CS6120: Natural Language Processing

Homework 3

Assigned: Thursday, 13 March 2013
Due: 11:59pm, Friday, 28 March 2013

Instructions

If you collaborated with others, you must write down with whom you worked on the assignment. If this changes from problem to problem, then you should write down this information separately with each problem.
Email the instructor the requested written answers, code, and instructions on how to (compile and) run the code.

Context-free parsing [45 points]

Using the programming language of your choice, write a recognizer using Earley's algorithm as discussed in class. The parser should read grammars in the format from Homework 2 and read input sentences in the space-separated format you used above to output generated sentences. In other words, you should be able to parse the sentences generated by your own and others' grammars.
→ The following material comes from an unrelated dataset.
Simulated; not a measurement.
{"formula": "NiMnO(BO3)", "space_group": "Pc", "property": "relaxed structure and formation energy", "method": {"name": "r²SCAN+U (U = 2.4 eV on Ni and 1.7 eV on Mn)", "program": "dft", "known_error": "On oxides and halides with a U in our tests, it missed measured formation enthalpies by 0.03 eV per atom and volumes by 1% on average. Its competing phases and elements may have used any of our builds. Put on one zero, their energies agreed within 0.13 meV per atom in nine of ten, but about one magnetic run in fifty ended in another state."}, "notes": ["A learned potential took the relaxation's first steps, and DFT finished it. No distortion of lower symmetry was looked for, except any that an order of spins or orbitals brings, so the crystal may be unstable against one.", "The hull is built from a list of measured and predicted phases of these elements, in the same method. Most of those were relaxed by a learned potential and then loosely by DFT, which in a few left the potential's cell as it was.", "The energies of the metals with a U, and of O₂, F₂ and Cl₂, each have a shift that is fitted to measured formation enthalpies.", "A label such as Ni1 counts that element's sites, in the structure's order.", "The formation energy is relative to Ni's fitted energy, Mn's fitted energy, α-rhombohedral B and O₂'s fitted energy.", "Our list of phases has no other structure of this formula, so none was compared.", "Its gap is called direct or indirect in the zone of the magnetic cell, which is twice as large as the crystal's primitive cell and folds its bands.", "In our tests on oxides, the gap in r²SCAN with a U missed measured ones by 0.5 eV on average, and was about as often too wide as too narrow.", "r²SCAN+U can choose the wrong magnetic order, or give one to a crystal that really has none."], "caution": "Some of these results are doubtful; see the notes after them.", "values": {"formation_energy_eV_per_atom": -2.049, "energy_above_hull_meV_per_atom": 8, "band_gap_eV": 0.7, "gap_is_direct": false, "least_direct_gap_eV": 1.01, "density_g_per_cm3": 4.68, "volume_Å3_per_atom": 9.55, "magnetic_order": "antiferromagnetic", "kind_of_order_is_decided_in_this_method": true, "net_moment_μB_per_formula_unit": 0.0, "dimensions_of_bonding": 3, "is_polar": true, "nearest_neighbours_Å": {"B–O": 1.34, "Mn–O": 1.86, "Ni–O": 1.97}, "neighbours": {"Ni1 and Ni2": "6 O at 1.97 to 2.19 Å [NiO₆ octahedron, uneven bonds, angles 78 to 102°]", "Mn1": "6 O at 1.88 to 2.36 Å [MnO₆ octahedron, uneven bonds, angles 79 to 101°]", "Mn2": "6 O (5 at 1.86 to 2.11 and 1 at 2.37 Å) [MnO₆ octahedron, uneven bonds, angles 80 to 105°]", "B1 and B2": "3 O at 1.34 to 1.41 Å", "O1 and O2": "1 B at 1.37 to 1.39 Å, 2 Mn (1 at 1.97 to 1.99 and 1 at 2.36 to 2.37 Å) and 1 Ni at 2.05 to 2.08 Å", "O3": "1 B at 1.34 Å and 2 Ni at 2.02 and 2.03 Å", "O4": "2 Mn at 1.88 and 1.98 Å and 2 Ni at 2.07 and 2.11 Å", "O5 and O6": "1 B at 1.40 to 1.41 Å, 1 Mn at 2.03 Å and 2 Ni at 2.13 to 2.19 Å", "O7": "1 B at 1.36 Å and 2 Mn at 1.91 and 2.15 Å", "O8": "2 Mn at 1.86 and 2.11 Å and 2 Ni at 1.97 and 1.99 Å"}, "shortest_distances_of_other_pairs_Å": {"Ni–Mn": 2.93, "Ni–Ni": 3.15, "Mn–Mn": 3.15}, "lowest_mixture_of_other_formulas": [{"formula": "Ni2MnO2(BO3)", "space_group": "Pbam", "share_of_atoms": 0.559, "formation_energy_eV_per_atom": -1.895, "structure_is_by_analogy": true}, {"formula": "MnB4O7", "space_group": "Pbca", "share_of_atoms": 0.224, "formation_energy_eV_per_atom": -2.604, "structure_is_from": "the Materials Project"}, {"formula": "Mn7BO12", "space_group": "I4_1/acd", "share_of_atoms": 0.124, "formation_energy_eV_per_atom": -2.103, "structure_is_by_analogy": true}, {"formula": "NiMnO3", "space_group": "R-3", "share_of_atoms": 0.093, "formation_energy_eV_per_atom": -1.655, "structure_is_from": "the Materials Project"}], "energy_above_that_mixture_meV_per_atom": 8}, "structure": {"cell": {"a": 3.145, "b": 9.246, "c": 9.207, "beta": 92.96}, "sites": [["Ni", "2a", 0, 0.0518, 0], ["Ni", "2a", 0.0139, 0.3165, 0.5122], ["Mn", "2a", 0.5036, 0.4465, 0.784], ["Mn", "2a", 0.5066, 0.1802, 0.2734], ["B", "2a", 0.0348, 0.3711, 0.0535], ["B", "2a", 0.5128, 0.1297, 0.7361], ["O", "2a", 0.0646, 0.4981, 0.1332], ["O", "2a", 0.0682, 0.2403, 0.1222], ["O", "2a", 0.4836, 0.1233, 0.8806], ["O", "2a", 0.5033, 0.3702, 0.3727], ["O", "2a", 0.5252, 0.2634, 0.6637], ["O", "2a", 0.5284, 0.0031, 0.6536], ["O", "2a", 0.9716, 0.3806, 0.9065], ["O", "2a", 0.9755, 0.135, 0.3966]], "relaxed_in": "r²SCAN+U (U = 2.4 eV on Ni and 1.7 eV on Mn)", "before_relaxation": {"source": "a guess, made by putting other elements into another crystal's structure, and relaxing or resizing it with learned potentials", "space_group": "Pc", "cell": {"a": 3.149, "b": 9.198, "c": 9.186, "beta": 93.05}, "sites": [["Ni", "2a", 0, 0.0522, 0], ["Ni", "2a", 0.0081, 0.3152, 0.5108], ["Mn", "2a", 0.4972, 0.446, 0.7808], ["Mn", "2a", 0.4976, 0.1808, 0.2737], ["B", "2a", 0.0291, 0.3708, 0.0511], ["B", "2a", 0.5085, 0.1284, 0.7359], ["O", "2a", 0.0606, 0.4988, 0.131], ["O", "2a", 0.0618, 0.24, 0.1219], ["O", "2a", 0.4792, 0.1226, 0.8813], ["O", "2a", 0.4971, 0.3696, 0.3723], ["O", "2a", 0.5193, 0.2624, 0.6627], ["O", "2a", 0.5262, 0.0012, 0.6534], ["O", "2a", 0.9645, 0.3799, 0.9036], ["O", "2a", 0.9683, 0.1334, 0.3971]]}}, "notes_on_the_results": {"notes": ["Through its 6 O, Ni1 shares edges with 2 Ni and 2 Mn, and corners with 1 Ni (Ni–O–Ni 119°), 2 Mn and 5 B. Through its 6 O, Ni2 shares edges with 2 Ni and 4 Mn, and corners with 1 Ni (Ni–O–Ni 119°), 2 Mn and 3 B. Through its 6 O, Mn1 shares edges with 2 Ni and 2 Mn, and corners with 2 Ni, 1 Mn (Mn–O–Mn 127°) and 5 B. Through its 6 O, Mn2 shares edges with 4 Ni and 2 Mn, and corners with 2 Ni, 1 Mn (Mn–O–Mn 127°) and 3 B. Through its 3 O, B1 shares corners with 2 Ni and 6 Mn. Through its 3 O, B2 shares corners with 6 Ni and 2 Mn.", "The relaxed crystal is itself among the listed phases, one built by analogy with a form of NiScBO₄.", "Occupations of the d shells' natural orbitals, out of 1 for each spin, with U = 1.7 eV on Mn and 2.4 eV on Ni: Ni1, majority 1.00 × 3, 0.99 × 2 and minority 1.00 × 2, 0.99, 0.15, 0.12; Ni2, majority 1.00 × 4, 0.99 and minority 1.00, 0.99 × 2, 0.16, 0.13; Mn1, majority 1.00 × 2, 0.99, 0.98, 0.47 and minority 0.24, 0.13, 0.09, 0.06, 0.04; Mn2, majority 1.00 × 2, 0.99, 0.98, 0.48 and minority 0.24, 0.14, 0.08, 0.07, 0.05.", "The electrons with a U may settle in several states, and this is the lowest that a search found in this cell."]}, "run_times": {"relaxation_and_ground_state": ["The learned potential PET-OMat, first guess at the structure, which DFT may not use (28 atoms): 13 s on 4 vCPUs (Intel Xeon).", "r²SCAN+U single point, 70 runs (spin-polarised): from 14 s (28 atoms, 80 k-points, light settings) to 83 s (56 atoms, 72 k-points) on 16 vCPUs, summing to 39 min.", "r²SCAN+U search for the lowest filling of the orbitals (28 atoms, 12 k-points, spin-polarised, light settings): 2.4 min on 4 vCPUs (AMD EPYC).", "r²SCAN+U search for the lowest filling of the orbitals (56 atoms, 10 k-points, spin-polarised, light settings): 51 s on 16 vCPUs (Intel Xeon).", "r²SCAN+U relaxation, 3 runs (spin-polarised): from 61 s (28 atoms, 84 k-points, 7 steps) to 97 s (56 atoms, 40 k-points, 6 steps) on 16 vCPUs (AMD EPYC), summing to 3.7 min.", "r²SCAN+U single point with band energies, 3 runs (56 atoms, 72 k-points, spin-polarised): from 83 s (bands at 10 k-points) to 3.7 min (bands at 95 k-points) on 16 vCPUs (AMD EPYC), summing to 7.0 min.", "Together these used 14 vCPU-hours."]}}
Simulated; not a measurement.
{"material": "amorphous Sb₂₀Ga₇Te₅₇.₇Se₁₅.₃", "family": "chalcogenide glasses", "design": {"Ge": 0, "As": 0, "Sb": 20, "Si": 0, "Ga": 7, "chalcogens": {"Te": 79, "Se": 21}}, "nominal_atomic_percent": {"Sb": 20, "Ga": 7, "Te": 57.67, "Se": 15.33}, "method": "One small cell of this glass, which a learned potential quenched from the melt. r²SCAN-D3 in the DFT code relaxed the atoms without spin, in a cell whose volume the potential had set, and HSE06 was run on the result. A gap lies between a cell's highest filled and lowest empty levels at Γ. The gap without tail states leaves about four orbitals per hundred atoms out of each band. The formation energy is from the elements' crystals, with no correction. The quench is many orders of magnitude faster than any real melt's, and the glass has no hydrogen or pores, so a deposited film may be denser or lighter. This composition may crystallise or unmix when it is really melted. In tests r²SCAN-D3 lowered the potential's resting cells by 20 to 75 meV/atom, so the potential's structures are approximate. No glass with Sb and without Ge was compared with measurements. In such selenides this potential has given Sb four Se at 2.72 Å, where measured Ge–Ga–Sb–Se glasses have three at 2.58 Å, so this network may be its artefact.", "check_against_measurements": "None of these values has been checked against measurements.", "atoms_in_the_cell": {"Ga": 6, "Sb": 16, "Se": 12, "Te": 46}, "shows_crystalline_order": false, "formation_energy_ev_per_atom": -0.089, "r2scan_gap_ev": 0.783, "r2scan_gap_without_tail_states_ev": 1.06, "hse06_gap_ev": 1.067, "hse06_gap_without_tail_states_ev": 1.398, "relaxation": {"converged": true, "steps": 23, "energy_change_ev": -3.412, "largest_force_left_ev_per_angstrom": 0.058}, "structure_from_the_learned_potential": {"cubic_cell_side_angstrom": 13.863, "positions_angstrom": {"Ga": [[8.137, 5.291, 5.608], [6.373, 7.901, 3.68], [4.17, 11.304, 9.162], [4.717, 10.766, 5.612], [4.863, 4.414, 4.655], [9.535, 4.489, 10.579]], "Sb": [[2.188, 10.152, 1.981], [8.126, 10.007, 11.009], [2.336, 2.132, 12.277], [0.921, 3.405, 2.352], [12.442, 9.106, 3.355], [11.389, 13.059, 3.961], [3.656, 7.746, 12.882], [4.399, 1.222, 1.367], [11.278, 5.275, 2.697], [11.814, 13.347, 7.719], [3.74, 2.893, 8.514], [8.68, 0.012, 10.944], [6.856, 8.474, 7.399], [13.545, 4.573, 8.323], [3.26, 0.467, 4.924], [10.146, 12.054, 0.391]], "Se": [[1.901, 0.693, 2.656], [0.962, 7.791, 12.388], [12.528, 11.975, 1.744], [5.389, 13.349, 9.632], [3.421, 13.811, 13.125], [8.391, 7.674, 5.025], [1.012, 9.711, 4.285], [2.996, 11.428, 7.109], [9.056, 11.879, 9.34], [5.228, 2.061, 4.146], [6.047, 4.893, 6.67], [5.543, 9.363, 9.708]], "Te": [[7.292, 12.203, 12.842], [1.672, 2.998, 6.176], [7.157, 11.085, 6.425], [10.949, 9.926, 12.14], [4.066, 10.565, 13.085], [10.327, 4.522, 6.871], [1.846, 0.795, 9.289], [4.337, 8.196, 5.316], [13.054, 1.722, 9.305], [2.306, 11.175, 11.003], [5.75, 4.961, 12.189], [12.343, 2.845, 3.796], [9.28, 0.67, 5.762], [6.026, 5.538, 2.464], [0.045, 9.661, 0.01], [3.434, 3.852, 0.527], [7.09, 1.924, 0.027], [5.507, 0.758, 7.429], [0.595, 7.628, 7.345], [7.832, 13.272, 3.741], [4.503, 12.05, 3.32], [9.328, 2.674, 8.71], [6.84, 8.053, 13.493], [9.15, 0.865, 1.696], [10.991, 10.599, 5.293], [2.918, 7.207, 8.846], [12.751, 9.067, 9.063], [3.194, 7.473, 1.799], [11.804, 5.956, 10.284], [9.947, 3.449, 12.963], [10.644, 7.346, 13.131], [13.739, 11.634, 9.042], [13.767, 6.028, 1.515], [13.618, 13.644, 5.591], [12.666, 3.968, 12.46], [11.225, 13.632, 12.176], [7.551, 6.196, 10.302], [1.884, 4.987, 10.19], [9.804, 8.066, 1.808], [13.74, 1.755, 0.113], [5.484, 2.505, 10.97], [9.35, 8.118, 8.821], [8.3, 4.009, 3.307], [6.555, 9.772, 1.819], [12.021, 6.742, 4.998], [2.36, 5.226, 4.691]]}}, "structure_relaxed_by_dft": {"cubic_cell_side_angstrom": 13.863, "positions_angstrom": {"Ga": [[8.222, 5.096, 5.737], [6.582, 7.673, 3.777], [3.844, 11.193, 8.892], [4.543, 10.701, 5.451], [4.873, 4.319, 4.821], [9.725, 4.723, 10.686]], "Sb": [[2.252, 10.371, 1.719], [8.242, 10.358, 10.559], [2.521, 2.096, 12.288], [0.844, 3.166, 2.403], [12.764, 9.174, 3.024], [11.518, 13.395, 3.913], [3.406, 7.507, 12.741], [3.975, 0.934, 1.564], [11.334, 5.2, 2.804], [11.952, 13.829, 7.915], [3.78, 2.975, 8.402], [8.519, 0.254, 10.968], [6.747, 8.372, 7.182], [13.507, 4.673, 8.438], [3.295, 0.393, 5.246], [10.325, 12.055, 0.299]], "Se": [[1.666, 0.631, 2.884], [0.87, 7.619, 12.261], [12.712, 12.074, 1.336], [4.91, 13.369, 9.393], [3.021, 13.625, 13.288], [8.557, 7.448, 5.132], [1.054, 10.011, 4.095], [2.723, 11.365, 6.829], [8.889, 12.374, 9.08], [5.224, 1.972, 4.307], [6.089, 4.891, 6.813], [5.325, 9.361, 9.367]], "Te": [[6.967, 12.518, 12.758], [1.699, 2.805, 6.31], [6.914, 11.13, 6.43], [10.862, 10.178, 11.891], [4.051, 10.259, 12.736], [10.359, 4.204, 6.976], [2.351, 0.637, 9.396], [4.365, 8.108, 5.12], [13.35, 1.92, 9.561], [2.154, 11.098, 10.884], [6.262, 4.592, 12.546], [12.314, 2.865, 4.081], [9.399, 0.397, 5.728], [6.078, 5.333, 2.62], [13.823, 9.618, 13.688], [3.454, 3.658, 0.701], [7.107, 1.167, 0.094], [5.595, 0.762, 7.148], [1.307, 7.874, 7.472], [7.829, 12.898, 3.897], [4.432, 12.034, 3.184], [9.096, 2.819, 9.023], [7.403, 7.852, 13.001], [9.15, 0.653, 1.903], [10.759, 10.61, 4.648], [3.327, 7.224, 9.297], [12.968, 9.124, 8.603], [3.291, 7.699, 1.712], [11.91, 6.154, 10.237], [9.899, 4.009, 13.235], [10.193, 7.745, 13.184], [13.199, 11.781, 9.49], [13.572, 5.857, 1.065], [13.629, 13.222, 5.781], [12.713, 4.075, 12.899], [11.057, 0.115, 12.149], [7.478, 6.215, 10.511], [1.932, 4.746, 10.168], [9.809, 9.327, 2.209], [13.417, 1.666, 0.332], [5.306, 2.371, 11.2], [9.235, 8.445, 8.79], [8.255, 3.829, 3.432], [7.014, 9.477, 1.906], [12.488, 6.838, 4.773], [2.365, 5.06, 4.843]]}}, "run_times": ["a learned potential's quench at 0.5 K/ps in LAMMPS, 4 melts to a run, 4 runs (399 to 402 atoms): 7,557 to 7,619 s each on 4 vCPUs (Intel Xeon).", "a learned potential's quench of 6 small cells in LAMMPS (80 atoms): 214 s on 4 vCPUs (AMD EPYC).", "r²SCAN-D3 relaxation, 6 runs (80 to 83 atoms): 333 to 869 s each on 16 vCPUs (Intel Xeon).", "r²SCAN-D3 single point, 6 runs (80 to 83 atoms): 19 to 39 s each on 16 vCPUs (AMD EPYC, Intel Xeon).", "HSE06 single point, 6 runs (80 to 83 atoms): 228 to 592 s each on 16 vCPUs (AMD EPYC)."]}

To get sufficient speed, you may want to implement the left-corner indexing trick discussed in class. (Other tricks may not offer as much benefit for a given implementation time within the scope of this assignment.)

You should pass a grammar file and a start symbol as arguments to your parser and then read sentences from the standard input, like so:

./parse grammar S1 < sentences

For sentences in the language defined by the grammar, output true; otherwise, false.

Since this is an unweighted parser, you don't have to do the bookkeeping of weights or decide among competing alternatives when attaching completed rules.

Extra credit: Competitive grammar writing [5 points]

Since you're writing unweighted parsers, they won't be able to score sentences by their log-likelihood. We will, however, be able to see how many of other people's grammatical sentences your parser and S1 subgrammar of grammar5 are able to produce.